Wednesday, March 11, 2020

Out of the mouths of children

My little girl was given an older iPad Mini a year or so ago, and she loves it. She LOVES it. It has screen time restrictions, parental controls, and limited apps, but she loves it.

Last summer the iPad was accidentally dropped, and the screen was broken. It cost more to replace the screen that the iPad was actually worth, but again, my little girl loves it, so I replaced the screen.

Sometimes, the games she plays can be frustrating, and being a little perfectionist like her dad, my little girl struggles with this at times. Recently, she was playing a game on the iPad and got frustrated, and in her frustration she squeezed it with her strong little fingers and a part of the case under the screen broke and the screen cracked. She was heartbroken.

Thankfully, the iPad still works and after she settled down she began to play with it again. She can see that the iPad is broken, she can see more of its fragility, and this has changed how she plays with it and cares for it. She began to think more about how she needed to take care of the iPad, and even wanted to explain to me the ways that she would take extra care with it from now on. She said something I think is profound, she said, "it's more precious to me now."

Isn't that interesting? The iPad is more precious to her now - now that she can see its brokenness and fragility every time she interacts with it. Even as she made this comment to me I thought it was a parable.
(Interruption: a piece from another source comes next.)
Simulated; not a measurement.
{"material": "amorphous LaPO₄ on GaN", "family": "amorphous insulators on GaN and silicon carbide", "design": {"channel": "GaN", "host": "P", "guest": "La", "share": 0.5, "nitrogen": 0}, "what": "one periodic stack of amorphous LaPO₄ and GaN(0001), with two interfaces", "formula": "Ga120La18H18N120O81P18", "method": "Quenched from the melt with the learned potential PET-MAD, and partly relaxed in r²SCAN with the channel's inner planes held. The barriers use this stack's line-up, HSE06 edges for the channel, and dielectric-dependent PBE0 edges for the vibrating glass. The channel is two mirrored halves, whose backs are capped with hydrogen and face each other across a gap.", "check_against_measurements": {"summary": "Barriers for holes were compared with 18 photoemission values from three groups, mostly of simple oxides on GaN. A change of insulator within one group's values was 0.63 eV off, against 1.03 eV for predicting no change, but among the metal oxides alone it was hardly better than predicting no change. Barriers for electrons failed the same check (1.6 eV off, no better than no change), and oxynitrides, the interface's own dipole and the other properties are unchecked.", "properties": {"barrier for holes": {"bar": "missed, with an error in a change of 0.63 eV, where 0.5 was allowed and predicting no change gives 1.03", "least_change_taken_as_resolved": "0.65 eV"}}, "failed": {"barrier for electrons": "an error in a change of 1.63 eV, against a bar of 0.50 and 1.60 for predicting no change"}}, "known_limit": "Against 12 measured cases on GaN and SiC, ten of this method's conduction edges were within about 0.8 eV, as often high as low. MgO's was about 3 eV too low, and that of an oxide of Al and Ti 1.5 eV too high. So a change in the barrier for electrons between insulators was no better than predicting none.", "caveats": ["By our own rule, a cell is partly crystallised if its cations' strongest Bragg peak is over half a perfect crystal's. Glassy ones have 0.15 to 0.4 of it, and some lie between.", "The hybrid's gaps of these glasses can miss those of real films by about 2 eV either way. Silica's is 9.9 eV against a measured 8.9 (Afanas'ev and Stesmans, 2000), and MgO's barriers on GaN are 2.3 eV for holes and 0.1 for electrons, against a measured 1.2 and 2.8 (Supardan and colleagues, 2019)."], "against_photoemission": "This very pair wasn't compared. In the check's La₂O₃ on GaN, the barrier for holes is 0.97 eV below one group's measured value. This design may miss by another amount.", "quench_ps": 13.8, "partly_crystallised": false, "strongest_bragg_peak_of_the_cations": 0.25, "barriers_ev": {"electrons": 3.429, "holes": 0.912}, "r2scan_gap_at_one_k_point_ev": 1.825, "largest_force_left_ev_angstrom": 0.131, "structure_from_learned_potential": {"lattice_angstrom": [[9.567, 5.524, 0.0], [-9.567, 5.524, 0.0], [0.0, 0.0, 47.215]], "sites_fractional": [["Ga", 0.0073, 0.4971, 0.5928], ["Ga", 0.1623, 0.8305, 0.5939], ["Ga", 0.0011, 0.9997, 0.593], ["Ga", 0.1814, 0.3343, 0.5928], ["Ga", 0.3321, 0.6727, 0.5923], ["Ga", 0.3326, 0.1705, 0.5972], ["Ga", 0.4762, 0.4811, 0.5955], ["Ga", 0.6668, 0.8345, 0.5969], ["Ga", 0.5011, 0.0019, 0.5915], ["Ga", 0.6653, 0.3261, 0.594], ["Ga", 0.8284, 0.6621, 0.5876], ["Ga", 0.8379, 0.1679, 0.5952], ["N", 0.1652, 0.6679, 0.579], ["N", 0.3292, 0.9997, 0.5818], ["N", 0.1684, 0.163, 0.5794], ["N", 0.3344, 0.5112, 0.5788], ["N", 0.5022, 0.835, 0.5809], ["N", 0.5016, 0.331, 0.5813], ["N", 0.656, 0.657, 0.5839], ["N", 0.8319, 0.9976, 0.5811], ["N", 0.6705, 0.1662, 0.5796], ["N", 0.8346, 0.4953, 0.5826], ["N", 0.9957, 0.8274, 0.5796], ["N", 0.0097, 0.3326, 0.5807], ["Ga", 0.1669, 0.6671, 0.5384], ["Ga", 0.3323, 0.0007, 0.5397], ["Ga", 0.1676, 0.1663, 0.5388], ["Ga", 0.3332, 0.5014, 0.5383], ["Ga", 0.5006, 0.8334, 0.5392], ["Ga", 0.4994, 0.3324, 0.5396], ["Ga", 0.6628, 0.6656, 0.5396], ["Ga", 0.833, 0.0001, 0.5398], ["Ga", 0.6678, 0.1666, 0.5387], ["Ga", 0.8334, 0.4976, 0.5387], ["Ga", 0.0014, 0.8344, 0.5382], ["Ga", 0.0014, 0.3324, 0.5393], ["N", 0.0, 0.5, 0.5257], ["N", 0.1667, 0.8333, 0.5257], ["N", 0.0, 0.0, 0.5257], ["N", 0.1667, 0.3333, 0.5257], ["N", 0.3333, 0.6667, 0.5257], ["N", 0.3333, 0.1667, 0.5257], ["N", 0.5, 0.5, 0.5257], ["N", 0.6667, 0.8333, 0.5257], ["N", 0.5, 0.0, 0.5257], ["N", 0.6667, 0.3333, 0.5257], ["N", 0.8333, 0.6667, 0.5257], ["N", 0.8333, 0.1667, 0.5257], ["Ga", 0.0, 0.5, 0.4842], ["Ga", 0.1667, 0.8333, 0.4842], ["Ga", 0.0, 0.0, 0.4842], ["Ga", 0.1667, 0.3333, 0.4842], ["Ga", 0.3333, 0.6667, 0.4842], ["Ga", 0.3333, 0.1667, 0.4842], ["Ga", 0.5, 0.5, 0.4842], ["Ga", 0.6667, 0.8333, 0.4842], ["Ga", 0.5, 0.0, 0.4842], ["Ga", 0.6667, 0.3333, 0.4842], ["Ga", 0.8333, 0.6667, 0.4842], ["Ga", 0.8333, 0.1667, 0.4842], ["N", 0.1667, 0.6667, 0.4707], ["N", 0.3333, 1.0, 0.4707], ["N", 0.1667, 0.1667, 0.4707], ["N", 0.3333, 0.5, 0.4707], ["N", 0.5, 0.8333, 0.4707],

If only we could see the brokenness and fragility of the people around us every time we interact with them, I think we would interact with them in a different way; I think they would become more precious to us. Because in reality every person I interact with today is broken and fragile; they are wounded and scarred by life in a broken world. The brokenness and fragility of every person does not mean that they are not in another sense, strong, talented, and capable. The broken iPad still works, and is still a strong, talented, and capable machine. How much more should we not embrace the reality that the women and men around us, all made in the image of God, are each in their own way strong, talented, and capable, while at the same time, broken and fragile. To the extent we see more of the whole story of who the people around us really are, I believe they will become more precious to us.

In this sense, I think all of us have a longing to be seen. I do. May God grant us the longing to see others as much as we long to be seen.